* Work to be completed:
According to the GPU stress test patch, what does setting HTX_KEEP_RUNNING to 1 indicate?

* Text under study:
Segment Open

Add temperature, power, frequency tests to GPU stress test
Add GPU temperature, power, frequency utilities to
utils_os.robot, and remove the common Test Setup Execution
utility from syslib.
Resolves openbmc/openbmc-test-automation#1030
Resolves openbmc/openbmc-test-automation#637
Change-Id: I823b9956b61d9c35b09faa4e7a4372aa9244a805
Signed-off-by: Steven Sombar <ssombar@us.ibm.com>
diff --git a/systest/gpu_stress_test.robot b/systest/gpu_stress_test.robot
old mode 100644
new mode 100755
index 40cfc50..cfe3915
--- a/systest/gpu_stress_test.robot
+++ b/systest/gpu_stress_test.robot
@@ -1,15 +1,36 @@
*** Settings ***
-Documentation Stress the system using HTX exerciser.
+Documentation Stress the system GPUs using the HTX exerciser.
+
+# Test Parameters:
+# OPENBMC_HOST The BMC host name or IP address.
+# OS_HOST The OS host name or IP Address.
+# OS_USERNAME The OS login userid (usually "root").
+# OS_PASSWORD The password for the OS login.
+# HTX_DURATION Duration of HTX run, for example, "2h", or "30m".
+# HTX_LOOP The number of times to loop HTX.
+# HTX_INTERVAL The time delay between consecutive checks of HTX
+# status, for example, "15m".
+# In summary: Run HTX for $HTX_DURATION, looping
+# $HTX_LOOP times checking for errors every
+# $HTX_INTERVAL. Then allow extra time for OS
+# Boot, HTX startup, shutdown.
+# HTX_KEEP_RUNNING If set to 1, this indicates that the HTX is to
+# continue running after an error was found.
+
Resource ../syslib/utils_os.robot
+Resource ../lib/boot_utils.robot
Suite Setup Run Keyword Start SOL Console Logging
Test Setup Test Setup Execution
Test Teardown Test Teardown Execution
-Suite Teardown Suite Teardown Execution
*** Variables ****
+${HTX_DURATION} 1h
+${HTX_LOOP} ${1}
+${HTX_INTERVAL} 30m
+${HTX_KEEP_RUNNING} ${0}
${stack_mode} skip
*** Test Cases ***
@@ -18,8 +39,28 @@
[Documentation] Stress the GPU using HTX exerciser.
[Tags] GPU_Stress_Test
+ # Get number of GPU reported by the BMC.
+ ${num_bmc_gpus}= Count GPUs From BMC
+ Rpvars num_bmc_gpus
+
+ # The BMC and OS should report the same number of GPUs.
+ ${failmsg01}= Catenate OS reports ${num_os_gpus} GPUs, but BMC
+ ... reports ${num_bmc_gpus} present and functional GPUs.
+ Run Keyword If '${num_os_gpus}' != '${num_bmc_gpus}'
+ ... Fail msg=${failmsg01}
+
+ # Show parameters for HTX stress test.

Segment Closed

* Listed entries:
Segment Open

| Sc-on-Mg substitute | −1 | 3.04 | 2.88 | 0.07 |
| Li-on-Mg substitute | −1 | 1.20 | 1.36 | 0.07 |
| La-on-Te substitute | 0 | 1.38 | 1.54 | 0.04 |
| La-on-Te substitute | −1 | 2.11 | 2.27 | 0.03 |
| Se-on-I substitute | +1 | 0.36 | 0.22 | 0.29 |
| Se-on-I substitute | 0 | 1.08 | 0.94 | 0.04 |
| Se-on-I substitute | −1 | 2.14 | 2.00 | 0.26 |
| H interstitial | +1 | −0.53 | −0.53 | 0.17 |
| H interstitial | 0 | 0.73 | 0.73 | 0.01 |
| H interstitial | −1 | 2.71 | 2.70 | 0.13 |

These are for a Fermi level at the valence band's top. A value that stays negative at the crystal's own Fermi level means that the dopant would alloy with it, or form a compound that wasn't counted.

Each dopant's formation energy against the Fermi level, in the lowest of the charge states that gave an energy, under I-rich and I-poor conditions. A line's slope is the charge, and a dot is a transition level. Each dopant is as rich as its element and the binaries that were calculated allow, and its subscript is the site that it takes, or i between the sites. The dotted line is the Fermi level at which the undoped crystal is neutral at 600 K. Lines above 2.5 eV or below −0.5 eV are cut off.

| Dopant | Transition levels (eV above the valence band's top) |
|---|---|
| Sc-on-Mg substitute | (+1/0) at 1.75 ± 0.13; (0/−1) at 2.07 ± 0.07; at 0 the electron is mainly on a host Te |
| Li-on-Mg substitute | −1 throughout, of the charges tried |
| La-on-Te substitute | (0/−1) at 0.73 ± 0.03 |
| Se-on-I substitute | (+1/0) at 0.72 ± 0.29; (0/−1) at 1.06 ± 0.26; at 0 the hole is mainly on a host I |
| H interstitial | (+1/0) at 1.26 ± 0.17; (0/−1) at 1.97 ± 0.13; at 0 the electron is mainly on a host Te |

Each dopant's transition levels in the gap, as black bars, with the charge that it takes for a Fermi level between them. Only some charges were tried, so a level can be missing, most of all for a dear defect. One without a bar keeps one of those charges across the gap, and a range too narrow for a label has none. The band edges are HSE06's, and the dotted lines are those of r²SCAN+rVV10.

### What doping would give

For each dopant the neutrality of the crystal was solved again, with 1.0×10¹⁸ of its atoms per cm³ put in whether or not they would dissolve. The native defects reach equilibrium with them at 600 K, and all are then frozen and cooled to 300 K. Where native defects are cheap they take up a dopant's charge, and the carriers stay near the undoped crystal's, which has 9.2×10⁰ holes and under 1 electrons per cm³ when I-rich and under 1 holes and under 1 electrons per cm³ when I-poor. Electrons are taken to trap themselves, by 0.25 ± 0.06 eV with HSE06's edge, and those that have aren't counted as free.

| Dopant | Condition | Fermi level at 600 K (eV) | Commonest native defect (cm⁻³) | Fermi level at 300 K (eV) | Free holes (cm⁻³) | Free electrons (cm⁻³) | Self-trapped carriers (cm⁻³) | The sought free carrier, middle 68% of 150 draws from the error bars |
|---|---|---|---|---|---|---|---|---|
| Sc-on-Mg substitute | I-rich | 1.47 | Mg vacancy, 5.0×10¹⁷ | 1.61 | under 1 | 6.4×10³ | 7.9×10⁸ | electrons, 1.1×10¹ to 1.9×10⁶ |
| Sc-on-Mg substitute | I-poor | 1.63 | Mg vacancy, 4.5×10¹⁷ | 1.69 | under 1 | 1.2×10⁵ | 1.5×10¹⁰ | electrons, 6.4×10¹ to 3.2×10⁶ |
| Li-on-Mg substitute | I-rich | 0.78 | Te-on-Mg antisite, 4.8×10¹⁷ | 0.93 | 1.6×10⁴ | under 1 | under 1 | holes, under 1 to 1.9×10⁷ |
| Li-on-Mg substitute | I-poor | 0.94 | Te-on-Mg antisite, 4.9×10¹⁷ | 1.01 | 6.6×10² | under 1 | under 1 | holes, under 1 to 6.7×10⁴ |
| La-on-Te substitute | I-rich | 0.79 | Te-on-Mg antisite, 3.7×10¹⁷ | 0.76 | 1.2×10⁷ | under 1 | under 1 | holes, 3.0×10⁴ to 4.8×10⁷ |
| La-on-Te substitute | I-poor | 0.94 | Te-on-Mg antisite, 4.8×10¹⁷ | 0.99 | 1.4×10³ | under 1 | under 1 | holes, under 1 to 8.1×10⁵ |
| Se-on-I substitute | I-rich | 0.90 | Te-on-Mg antisite, 5.8×10¹⁵ | 0.95 | 8.1×10³ | under 1 | under 1 | holes, under 1 to 7.9×10⁴ |
| Se-on-I substitute | I-poor | 0.99 | Te-on-Mg antisite, 9.4×10¹⁶ | 1.02 | 4.3×10² | under 1 | under 1 | holes, under 1 to 2.9×10³ |
| H interstitial | I-rich | 1.40 | Mg vacancy, 3.1×10¹⁶ | 1.33 | under 1 | under 1 | 1.6×10⁴ | electrons, under 1 to 4.8×10¹ |
| H interstitial | I-poor | 1.51 | I vacancy, 9.1×10¹⁵ | 1.39 | under 1 | 1.1×10⁰ | 1.3×10⁵ | electrons, under 1 to 2.3×10² |

### Limits

Each dopant was tried on one site, from one start for each charge, or from two spin states for a second carrier on an anion or in a d shell, and all of hydrogen's charges started from its neutral structure. One that would rather sit elsewhere, or pair with a native defect, could compensate itself, and that wasn't tested. The error bars leave out the cell's size and the functional.

For the Se-on-I substitute at +1 the last hole's orbital lies largely on two host I, 6.0 and 6.3 Å away, so the host may be trapping it rather than the defect; a level that involves such a charge is doubtful, as the charge correction puts the carrier at the defect.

Segment Closed

* Solution below:
That the HTX is to continue running after an error was found.